Jim Klimov writes:
> >> So, as far as I can tell from the respected gurus' responses, this 
> >> behavior is
> >> expected, works as designed, and won't be fixed. Correct?
> 
> > No, I think that goes a bit too far. It's just software. It can be changed. 
> > ;-}
> 
> Well, I exagerrated a bit. I hope sometime in the realistic future these
> more common scenarios are ironed out, and that yelling "it is indeed a 
> real-life problem" helps speed up the process ;)

I don't think anyone has doubted that it's a real-life problem.  The
main complication (besides the usual sorts of technical arguing about
the details) is that the system's internal IP stack design uses
something called a "cache IRE."

Cache IREs were designed to improve performance and to handle ARP
caching within the stack, but they also cause a lot of mischief --
including an inability to deal with ECMP and difficulties in source
address selection.

That's being fixed now.

> >  A "connected network" is a network on which we have an interface.
> > Yes, for interface types that require a next hop address (i.e.,
> > non-point-to-point), the _destination_ address for the next hop must
> > be on the same subnet as the configured interface, but that says
> > nothing about the source address.
> 
> Now I'm not quite understanding.

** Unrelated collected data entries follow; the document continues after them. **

DFT results

## Na2TiSbO5F in Pc, No. 7
r2SCAN results
density: 4.66 g/cc
ΔE vs. competing phases: 35 meV atom⁻¹
cohesive energy: 4.89 eV per atom

## K2NiC2 in P-3m1
r2SCAN results
density: 2.40 g/cc
ΔE vs. competing phases: 81 meV atom⁻¹
cohesive energy: 4.26 eV per atom

## CuCr2O4 in I41/amd
r2SCAN results
density: 5.47 g/cc
ΔE vs. competing phases: 8 meV atom⁻¹
cohesive energy: 5.13 eV per atom
experiment: density 5.4 g/cm³ (tetragonal, 298 K)

## CeTh7 in Fm-3m, No. 225
r2SCAN results
density: 11.56 g/cc
ΔE vs. competing phases: 8 meV atom⁻¹
cohesive energy: 5.69 eV per atom
Fermi-level density of states: 1.40 per eV per atom

## AgCoF6 in P-1, No. 2
r²SCAN+rVV10 results
density: 4.66 g/cc
ΔE vs. competing phases: -3 meV atom⁻¹
cohesive energy: 3.37 eV per atom

## La2CCl in R-3m, No. 166
PBE results
density: 5.68 g/cc
ΔE vs. competing phases: -6 meV atom⁻¹
cohesive energy: 5.48 eV per atom
Fermi-level density of states: 0.44 per eV per atom

## MnZr6I12 in R-3
r²SCAN+U+rVV10 results
density: 5.52 g/cc
ΔE vs. competing phases: 59 meV atom⁻¹

## Y2Mn3RuGe4 in P-4m2, No. 115
r2SCAN results
density: 6.88 g/cc
ΔE vs. competing phases: -8 meV atom⁻¹
cohesive energy: 4.61 eV per atom
Fermi-level density of states: 0.31 per eV per atom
Simulation summary

HSE06 gives SrCaGe (space group Pnma) a calculated smallest direct gap of 0.87 eV, a calculated density of 3.59 g/cm³ and an E_compound − E_competing phases of -31 meV/atom.
PBE gives Ca2TaN3 (space group Cmc21) a calculated smallest direct gap of 2.99 eV.
HSE06 predicts that K2PdH6 (space group Fm-3m) has a calculated smallest direct gap of 4.54 eV.
r²SCAN gives LiScGe2O6 (space group C2/c) a calculated smallest direct gap of 4.71 eV.
HSE06 predicts that BiTeI (bismuth tellurium iodide) (space group P3m1) has a calculated smallest direct gap of 1.76 eV and a calculated band-gap energy (incl. SOC) of 0.48 eV. In the lab, it shows an optical gap of 0.46 eV (E parallel to c, possibly direct transition). In the lab, BiTeI (P-3m1) shows a band gap of 0.38 eV.
HSE06 predicts that M'-type thulium orthotantalate (remark: 4f levels left out) has a calculated smallest direct gap of 6.20 eV.
r²SCAN predicts that Na5InSe4 (space group C2/c) has a calculated smallest direct gap of 2.27 eV.
r²SCAN predicts that SrFe2O4 (space group Ama2) has a calculated smallest direct gap of 2.70 eV.
HSE06 predicts that Be5(SO4)3Cl4 (space group P-4) has a calculated smallest direct gap of 7.94 eV, a calculated density of 2.36 g/cm³ and an E_compound − E_competing phases of 58 meV/atom.
HSE06 gives Cs3Ag3P2 (space group P63/mmc) a calculated smallest direct gap of 1.88 eV.
r2SCAN+U predicts that MoO(PO4) (space group Cc) has a calculated smallest direct gap of 1.84 eV.
HSE06 gives LiBeAs (space group P63mc) a calculated smallest direct gap of 2.48 eV.
r²SCAN predicts that Tl4Cu2Fe4O9 (space group C2) has a calculated smallest direct gap of 1.89 eV.
r²SCAN gives MgS2O7 (magnesium disulfate) (space group P21) a calculated smallest direct gap of 6.64 eV.
HSE06 gives CH3Br (space group Cmc21) a calculated smallest direct gap of 6.03 eV.
PBE predicts that LiH3F4 (space group R32) has a calculated smallest direct gap of 7.97 eV.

ωB97M-V/C-PCM//B3LYP-D4 predicts that Si–O bond cleavage in SiF3-OSi(OH)F2 (a cluster model of SiO2) by OH⁻ in aqueous solution (explicit solvation by 3 further H2O, 1 mol dm⁻³ etchant, by an associative mechanism) (remark: this method missed its lab check) has a Gibbs energy barrier at 25 °C (largest rise from the reactants or any minimum reached first) of 63.7 kJ/mol and a log10 of the Eyring rate per bond in s⁻¹ (25 °C, 1 mol/L of etchant) of 1.6. ωB97M-V/SMD//B3LYP-D4 gives aqueous-phase oxidation by H2O2 of the Si-H bond in silicon modeled as a Si(SiH3)2F-H cluster (microsolvated by 3 additional H2O, c(etchant) = 1 mol/L, oxidation in multiple steps) (remark: this method missed its lab check) a Gibbs energy barrier at 25 °C (largest rise from the reactants or any minimum reached first) of 105.2 kJ/mol, a log10 of the Eyring rate per bond in s⁻¹ (25 °C, 1 mol/L of etchant) of -5.6 and a log10 of the second-order Eyring rate constant per bond in L mol⁻¹ s⁻¹ (25 °C, dilute limit) of -5.6. ωB97M-V/SMD//B3LYP-D4 predicts that the In-As bond-breaking step in wet etching of InAs (modeled by the In(OH)2(H2O)-AsH2 cluster) by liquid water (pure-water hydrolysis, 3 explicit water molecules added) (remark: this method missed its lab check; the metal has fewer neighbors than in many solids, so may react far more easily than its film; the metal may hold too few waters; ωB97M-V's barriers on metals are below measured ones) has a Gibbs energy barrier at 25 °C (largest rise from the reactants or any minimum reached first) of 98.9 kJ/mol and a log10 of the Eyring rate per bond in s⁻¹ (25 °C, in pure water) of -4.5. ωB97M-V/SMD//B3LYP-D4 predicts that the aqueous cleavage of the In-O bond of In(OH)2(H2O)-OZn(OH)(H2O)2 (a cluster model of an oxide of In, Ga, Zn or Sn, such as IGZO or ITO) by H2O2 (keeping its O-O bond) (with 3 extra explicit water molecules and 1 M etchant, route where the new group first attaches to the metal) (remark: this method missed its lab check; the metal has fewer neighbors than in many solids, so may react far more easily than its film; the metal may hold too few waters; ωB97M-V's barriers on metals are below measured ones; forms with a further bridge, which can be much lower, were left out) has a Gibbs energy barrier at 25 °C (largest rise from the reactants or any minimum reached first) of 43.0 kJ/mol and a log10 of the Eyring rate per bond in s⁻¹ (25 °C, 1 mol/L of etchant) of 5.3.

Which meaning of terms such as "network", 
> "subnet", "address" and "configured interface" do you imply? L2 or L3? Or a 
> mixture of them all? ;)

L3 only.  L2 doesn't matter for any of this discussion.

> My understanding is that in order for L2 ethernet frames with payload to go
> between two hosts, their L3 IP "addresses" must be in the same L3 "subnet" as
> defined by network address bits and the mask size.

That doesn't sound quite right.

In order for L3 (IP) frames to go between hosts connected via
Ethernet, the system must have the L2 (MAC) addresses necessary to
transmit and receive the frames.

In general, the way it works is that the system does a forwarding
lookup on the destination address.  There are four possible results:

  - The destination address is configured as a local address on some
    interface.  The packet is looped back internally.

  - The destination address matches an IP subnet configured on some
    interface but is not a local address.  The destination address
    must be resolved via some L2-specific method (e.g., ARP on
    Ethernet) to finish the transmission process.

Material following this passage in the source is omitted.